§ Exercise objective:
From the entries that follow, copy every line with the word "PBEsol".

*** Opening of Data supplied ***

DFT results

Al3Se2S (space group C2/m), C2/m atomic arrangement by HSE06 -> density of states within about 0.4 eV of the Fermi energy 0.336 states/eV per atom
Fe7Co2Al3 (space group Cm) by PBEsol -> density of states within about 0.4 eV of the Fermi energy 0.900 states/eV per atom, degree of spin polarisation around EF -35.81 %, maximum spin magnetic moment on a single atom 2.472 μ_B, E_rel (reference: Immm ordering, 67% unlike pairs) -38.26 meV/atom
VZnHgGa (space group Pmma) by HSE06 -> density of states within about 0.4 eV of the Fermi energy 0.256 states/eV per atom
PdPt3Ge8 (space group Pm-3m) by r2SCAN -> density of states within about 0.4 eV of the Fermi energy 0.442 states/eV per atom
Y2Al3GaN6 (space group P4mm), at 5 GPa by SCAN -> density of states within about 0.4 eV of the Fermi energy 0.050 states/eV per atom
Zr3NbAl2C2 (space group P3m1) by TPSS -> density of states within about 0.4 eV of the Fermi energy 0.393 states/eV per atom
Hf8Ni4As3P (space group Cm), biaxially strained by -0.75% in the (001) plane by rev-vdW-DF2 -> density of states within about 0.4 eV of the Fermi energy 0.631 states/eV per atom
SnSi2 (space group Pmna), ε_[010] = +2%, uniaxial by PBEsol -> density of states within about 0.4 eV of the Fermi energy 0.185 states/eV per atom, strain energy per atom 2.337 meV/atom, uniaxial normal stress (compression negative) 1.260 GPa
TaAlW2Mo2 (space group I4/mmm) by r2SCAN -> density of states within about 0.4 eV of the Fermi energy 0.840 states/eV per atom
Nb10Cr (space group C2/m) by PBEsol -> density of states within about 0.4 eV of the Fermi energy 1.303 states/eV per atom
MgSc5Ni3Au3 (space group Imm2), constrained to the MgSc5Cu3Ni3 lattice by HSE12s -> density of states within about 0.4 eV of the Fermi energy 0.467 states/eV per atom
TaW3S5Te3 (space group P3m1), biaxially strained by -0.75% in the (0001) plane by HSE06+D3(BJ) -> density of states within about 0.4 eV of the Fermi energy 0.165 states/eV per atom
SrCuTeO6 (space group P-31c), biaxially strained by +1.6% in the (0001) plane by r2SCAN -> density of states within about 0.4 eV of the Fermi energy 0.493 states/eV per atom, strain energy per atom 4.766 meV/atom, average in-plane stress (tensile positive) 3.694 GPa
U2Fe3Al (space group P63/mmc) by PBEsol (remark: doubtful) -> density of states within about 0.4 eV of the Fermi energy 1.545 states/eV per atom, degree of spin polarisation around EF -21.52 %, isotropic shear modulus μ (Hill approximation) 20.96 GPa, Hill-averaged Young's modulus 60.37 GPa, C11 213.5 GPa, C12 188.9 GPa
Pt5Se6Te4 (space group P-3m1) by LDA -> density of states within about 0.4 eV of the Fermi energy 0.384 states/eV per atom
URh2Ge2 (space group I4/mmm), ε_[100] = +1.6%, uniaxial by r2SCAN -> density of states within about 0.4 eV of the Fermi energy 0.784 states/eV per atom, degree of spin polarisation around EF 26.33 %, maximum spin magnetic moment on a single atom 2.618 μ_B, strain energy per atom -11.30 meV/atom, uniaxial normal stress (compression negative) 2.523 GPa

*** Close of Data supplied ***
*** Opening of Data supplied ***

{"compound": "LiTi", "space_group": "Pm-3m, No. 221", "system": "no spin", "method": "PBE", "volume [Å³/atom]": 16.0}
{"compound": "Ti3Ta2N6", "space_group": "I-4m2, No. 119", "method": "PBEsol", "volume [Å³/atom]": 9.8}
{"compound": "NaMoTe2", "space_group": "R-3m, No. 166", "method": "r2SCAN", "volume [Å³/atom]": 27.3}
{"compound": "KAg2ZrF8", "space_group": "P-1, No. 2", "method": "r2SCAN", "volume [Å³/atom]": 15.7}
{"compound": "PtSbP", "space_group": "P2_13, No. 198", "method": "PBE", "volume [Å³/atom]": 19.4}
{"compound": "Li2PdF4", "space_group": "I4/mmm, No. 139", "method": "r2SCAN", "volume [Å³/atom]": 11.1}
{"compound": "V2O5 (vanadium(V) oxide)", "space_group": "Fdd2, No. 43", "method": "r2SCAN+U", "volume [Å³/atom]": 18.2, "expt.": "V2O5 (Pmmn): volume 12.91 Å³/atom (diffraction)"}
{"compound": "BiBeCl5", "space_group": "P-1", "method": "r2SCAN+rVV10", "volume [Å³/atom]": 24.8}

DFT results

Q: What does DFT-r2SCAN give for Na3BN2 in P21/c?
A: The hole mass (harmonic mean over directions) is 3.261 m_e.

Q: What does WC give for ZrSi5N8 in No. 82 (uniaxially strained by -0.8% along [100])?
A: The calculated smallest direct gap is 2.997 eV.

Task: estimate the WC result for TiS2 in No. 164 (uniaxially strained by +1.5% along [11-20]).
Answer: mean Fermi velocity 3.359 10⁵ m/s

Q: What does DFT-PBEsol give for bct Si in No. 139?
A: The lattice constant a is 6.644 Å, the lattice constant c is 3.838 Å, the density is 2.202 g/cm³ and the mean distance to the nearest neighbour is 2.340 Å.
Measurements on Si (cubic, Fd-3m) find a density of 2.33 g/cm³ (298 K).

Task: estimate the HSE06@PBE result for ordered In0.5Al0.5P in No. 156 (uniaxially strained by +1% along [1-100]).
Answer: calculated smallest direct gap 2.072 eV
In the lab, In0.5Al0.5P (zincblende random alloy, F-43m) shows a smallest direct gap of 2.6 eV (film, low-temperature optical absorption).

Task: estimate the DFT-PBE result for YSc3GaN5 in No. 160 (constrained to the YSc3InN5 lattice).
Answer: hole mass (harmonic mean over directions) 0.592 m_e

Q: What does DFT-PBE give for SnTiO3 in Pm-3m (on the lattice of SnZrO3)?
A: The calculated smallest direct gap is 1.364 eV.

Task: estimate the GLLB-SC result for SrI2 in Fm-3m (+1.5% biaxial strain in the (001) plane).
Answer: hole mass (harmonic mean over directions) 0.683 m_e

*** Close of Data supplied ***

§ Answer to the problem:
Fe7Co2Al3 (space group Cm) by PBEsol -> density of states within about 0.4 eV of the Fermi energy 0.900 states/eV per atom, degree of spin polarisation around EF -35.81 %, maximum spin magnetic moment on a single atom 2.472 μ_B, E_rel (reference: Immm ordering, 67% unlike pairs) -38.26 meV/atom
SnSi2 (space group Pmna), ε_[010] = +2%, uniaxial by PBEsol -> density of states within about 0.4 eV of the Fermi energy 0.185 states/eV per atom, strain energy per atom 2.337 meV/atom, uniaxial normal stress (compression negative) 1.260 GPa
Nb10Cr (space group C2/m) by PBEsol -> density of states within about 0.4 eV of the Fermi energy 1.303 states/eV per atom
U2Fe3Al (space group P63/mmc) by PBEsol (remark: doubtful) -> density of states within about 0.4 eV of the Fermi energy 1.545 states/eV per atom, degree of spin polarisation around EF -21.52 %, isotropic shear modulus μ (Hill approximation) 20.96 GPa, Hill-averaged Young's modulus 60.37 GPa, C11 213.5 GPa, C12 188.9 GPa
{"compound": "Ti3Ta2N6", "space_group": "I-4m2, No. 119", "method": "PBEsol", "volume [Å³/atom]": 9.8}
Q: What does DFT-PBEsol give for bct Si in No. 139?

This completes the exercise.